West’s Commercial Real Estate Market Slipping, FDIC Says : Economy: Within California, the conditions are mixed. The weakness could be menacing for banks, which on average have 33% of their assets in such loans.
WASHINGTON — The commercial real estate market is worsening in California and other Western states, an ominous development that ultimately could threaten the health of the region’s banks, according to a Federal Deposit Insurance Corp. survey issued Tuesday.
Within the state, conditions are mixed, the survey showed. The market is weak in Southern California, with rising office vacancy rates reported in Los Angeles, San Diego and Ventura counties, offset by a slightly declining rate in Orange County. In the north, vacancy rates are improving in Sacramento, San Francisco and San Jose.
A serious real estate slump could be particularly menacing for Western banks, which on average have 33% of their assets in real estate loans, far above the national average of 25%. The banks have far fewer delinquent loans than the troubled institutions in New England, but that could change abruptly if California’s commercial real estate problems worsen.
Although the situation is worsening in the West, its commercial real estate market is in far better shape than in New England and Texas. Besides California, the Western region includes Arizona, Colorado, Hawaii, Alaska, Idaho, Montana, Nevada, Oregon, Utah, Wyoming and Washington.
“They don’t at this point indicate the same problems as the Southwest and Northeast,” FDIC Chairman L. William Seidman said at a Washington news conference.
The outlook for residential real estate is much more encouraging, according to the FDIC report, with experts in all regions, including the West, reporting improved conditions.
The survey relied on the views of nearly 500 senior officials at all the federal banking agencies. Those polled include the examiners who scrutinize real estate markets and loans as well as the liquidators who manage and sell properties acquired from failed banks and S&Ls.;
It was the second quarterly poll of the government’s own experts by the FDIC, which is trying to compile a more complete assessment of real estate trends. The effort reflects the fact that the increasingly fragile nature of the banking system has become closely linked with the movement of real estate prices. Real estate lending--home and commercial mortgages, construction and development loans--represents the banking system’s biggest category of business, far surpassing lending for commercial and manufacturing enterprises.
The survey findings assess conditions in the real estate market at least six months before they will affect financial results at the banks, Seidman said. A negative survey trend indicates that more loans will go bad, resulting in additional foreclosures by banks, and eventually, more bank failures.
In commercial real estate, “some metropolitan areas are showing new signs of weakness while others are just starting to come back,” the FDIC report said. Instead of declaring construction loans delinquent, many banks are renegotiating the notes and converting them into permanent financing, according to the FDIC.
In general terms, housing activity is the most buoyant segment of the real estate business, with almost 75% of the respondents indicating that home prices are holding steady or increasing, according to the survey, which was conducted earlier this month.

• • • • • • •

▶ TASK LIST
• 1. According to the article on the FDIC real estate survey, what is the national average share of bank assets held in real estate loans?
• 2. Check each statement against the article on the FDIC real estate survey. Reply yes if it agrees and no if it does not, and quote the deciding words exactly.
(a) Office vacancy rates are rising in Orange County.
(b) Nevada is counted as part of the Western region.
(c) Home and commercial mortgages, construction and development loans together form the banking system's largest category of business.

▶ SUPPLIED MATERIAL
• • • • • • •

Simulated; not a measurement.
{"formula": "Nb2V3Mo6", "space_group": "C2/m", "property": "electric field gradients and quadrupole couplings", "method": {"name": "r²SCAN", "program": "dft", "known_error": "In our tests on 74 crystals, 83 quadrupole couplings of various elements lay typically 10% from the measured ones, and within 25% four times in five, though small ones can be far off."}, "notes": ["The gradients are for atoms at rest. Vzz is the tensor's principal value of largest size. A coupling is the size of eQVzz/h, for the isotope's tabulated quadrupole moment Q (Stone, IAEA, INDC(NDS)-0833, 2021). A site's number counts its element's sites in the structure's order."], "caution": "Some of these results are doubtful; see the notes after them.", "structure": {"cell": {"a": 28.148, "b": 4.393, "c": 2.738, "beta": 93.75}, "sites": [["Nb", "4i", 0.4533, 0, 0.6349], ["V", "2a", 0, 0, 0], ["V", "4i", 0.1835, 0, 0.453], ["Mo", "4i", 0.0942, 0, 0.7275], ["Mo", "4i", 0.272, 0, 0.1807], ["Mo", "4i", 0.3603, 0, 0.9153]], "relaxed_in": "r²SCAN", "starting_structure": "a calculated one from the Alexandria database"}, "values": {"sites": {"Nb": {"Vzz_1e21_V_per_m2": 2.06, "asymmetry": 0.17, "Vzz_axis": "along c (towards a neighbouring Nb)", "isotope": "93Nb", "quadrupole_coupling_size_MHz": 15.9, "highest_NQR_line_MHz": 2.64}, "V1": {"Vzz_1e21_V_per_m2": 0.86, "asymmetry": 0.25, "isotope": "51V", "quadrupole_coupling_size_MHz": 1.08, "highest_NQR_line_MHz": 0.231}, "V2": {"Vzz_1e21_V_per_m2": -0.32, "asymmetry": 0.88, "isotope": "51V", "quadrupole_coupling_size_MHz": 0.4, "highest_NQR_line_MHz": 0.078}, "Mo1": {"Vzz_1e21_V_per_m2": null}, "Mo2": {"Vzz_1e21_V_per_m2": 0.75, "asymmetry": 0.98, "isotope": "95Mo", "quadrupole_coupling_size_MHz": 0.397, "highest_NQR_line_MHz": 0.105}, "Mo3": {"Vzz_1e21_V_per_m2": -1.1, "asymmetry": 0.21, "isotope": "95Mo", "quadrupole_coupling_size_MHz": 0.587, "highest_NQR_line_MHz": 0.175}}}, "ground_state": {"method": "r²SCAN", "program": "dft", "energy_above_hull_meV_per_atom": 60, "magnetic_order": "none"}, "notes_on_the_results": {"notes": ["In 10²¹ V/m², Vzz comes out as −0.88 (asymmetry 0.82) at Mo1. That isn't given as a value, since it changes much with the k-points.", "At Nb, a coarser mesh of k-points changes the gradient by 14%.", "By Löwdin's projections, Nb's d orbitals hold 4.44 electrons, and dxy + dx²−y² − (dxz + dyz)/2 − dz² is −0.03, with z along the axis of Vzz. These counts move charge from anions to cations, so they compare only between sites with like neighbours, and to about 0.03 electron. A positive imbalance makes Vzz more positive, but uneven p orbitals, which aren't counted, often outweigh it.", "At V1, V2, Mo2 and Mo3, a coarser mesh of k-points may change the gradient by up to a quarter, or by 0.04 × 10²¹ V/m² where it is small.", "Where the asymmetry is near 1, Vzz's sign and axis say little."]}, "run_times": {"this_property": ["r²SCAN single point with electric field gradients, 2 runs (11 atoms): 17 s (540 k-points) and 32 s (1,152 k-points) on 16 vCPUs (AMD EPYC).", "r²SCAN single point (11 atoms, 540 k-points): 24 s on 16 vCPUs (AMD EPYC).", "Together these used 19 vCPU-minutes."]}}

• • • • • • •

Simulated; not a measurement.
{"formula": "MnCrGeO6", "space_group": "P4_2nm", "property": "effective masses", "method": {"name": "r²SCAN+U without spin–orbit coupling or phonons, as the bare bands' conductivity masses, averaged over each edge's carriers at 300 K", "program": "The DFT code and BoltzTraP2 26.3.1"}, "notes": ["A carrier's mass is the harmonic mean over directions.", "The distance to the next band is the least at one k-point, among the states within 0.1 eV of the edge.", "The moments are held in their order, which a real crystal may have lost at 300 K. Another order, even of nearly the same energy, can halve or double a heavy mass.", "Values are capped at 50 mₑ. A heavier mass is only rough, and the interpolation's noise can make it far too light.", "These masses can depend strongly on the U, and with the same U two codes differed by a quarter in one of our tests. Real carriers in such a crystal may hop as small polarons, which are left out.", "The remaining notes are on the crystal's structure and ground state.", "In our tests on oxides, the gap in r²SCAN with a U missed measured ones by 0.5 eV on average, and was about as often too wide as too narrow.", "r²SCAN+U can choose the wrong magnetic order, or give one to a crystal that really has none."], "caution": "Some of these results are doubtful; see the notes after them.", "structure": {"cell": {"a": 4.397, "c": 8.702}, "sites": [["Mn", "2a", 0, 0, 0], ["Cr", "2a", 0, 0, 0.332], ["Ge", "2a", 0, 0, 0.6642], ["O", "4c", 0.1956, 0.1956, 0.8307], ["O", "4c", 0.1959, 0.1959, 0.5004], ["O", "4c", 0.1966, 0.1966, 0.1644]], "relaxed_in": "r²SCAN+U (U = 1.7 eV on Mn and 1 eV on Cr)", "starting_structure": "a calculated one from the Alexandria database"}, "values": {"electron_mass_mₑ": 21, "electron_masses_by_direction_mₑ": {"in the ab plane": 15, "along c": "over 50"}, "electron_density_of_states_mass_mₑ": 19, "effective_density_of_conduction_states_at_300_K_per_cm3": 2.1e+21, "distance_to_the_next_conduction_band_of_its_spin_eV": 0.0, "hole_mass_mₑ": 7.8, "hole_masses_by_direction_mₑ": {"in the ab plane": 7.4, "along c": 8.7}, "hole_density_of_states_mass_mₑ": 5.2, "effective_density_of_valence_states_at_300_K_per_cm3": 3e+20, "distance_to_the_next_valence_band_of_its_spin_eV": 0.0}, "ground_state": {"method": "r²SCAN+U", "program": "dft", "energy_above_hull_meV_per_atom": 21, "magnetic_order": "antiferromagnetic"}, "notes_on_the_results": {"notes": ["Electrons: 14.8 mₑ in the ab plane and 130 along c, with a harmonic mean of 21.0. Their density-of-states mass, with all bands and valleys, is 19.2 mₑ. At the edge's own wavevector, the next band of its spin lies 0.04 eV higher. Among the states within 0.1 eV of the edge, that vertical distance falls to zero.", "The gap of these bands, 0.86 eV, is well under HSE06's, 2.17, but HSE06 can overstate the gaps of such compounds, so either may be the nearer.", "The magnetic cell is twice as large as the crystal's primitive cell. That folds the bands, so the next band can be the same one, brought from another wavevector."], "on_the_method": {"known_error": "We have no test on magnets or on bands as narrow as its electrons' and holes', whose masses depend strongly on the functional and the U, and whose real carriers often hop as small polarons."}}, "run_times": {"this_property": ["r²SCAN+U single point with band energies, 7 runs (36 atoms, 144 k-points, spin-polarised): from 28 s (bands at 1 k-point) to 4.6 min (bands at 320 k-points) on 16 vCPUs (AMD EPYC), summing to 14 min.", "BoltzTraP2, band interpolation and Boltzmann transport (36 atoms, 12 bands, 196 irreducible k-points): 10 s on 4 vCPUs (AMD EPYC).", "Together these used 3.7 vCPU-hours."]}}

• • • • • • •

▶ SOLUTIONS TO EACH TASK
• 1. 25%

• 2.
(a) No: "offset by a slightly declining rate in Orange County"
(b) Yes: "the Western region includes Arizona, Colorado, Hawaii, Alaska, Idaho, Montana, Nevada, Oregon, Utah, Wyoming and Washington"
(c) Yes: "Real estate lending--home and commercial mortgages, construction and development loans--represents the banking system’s biggest category of business"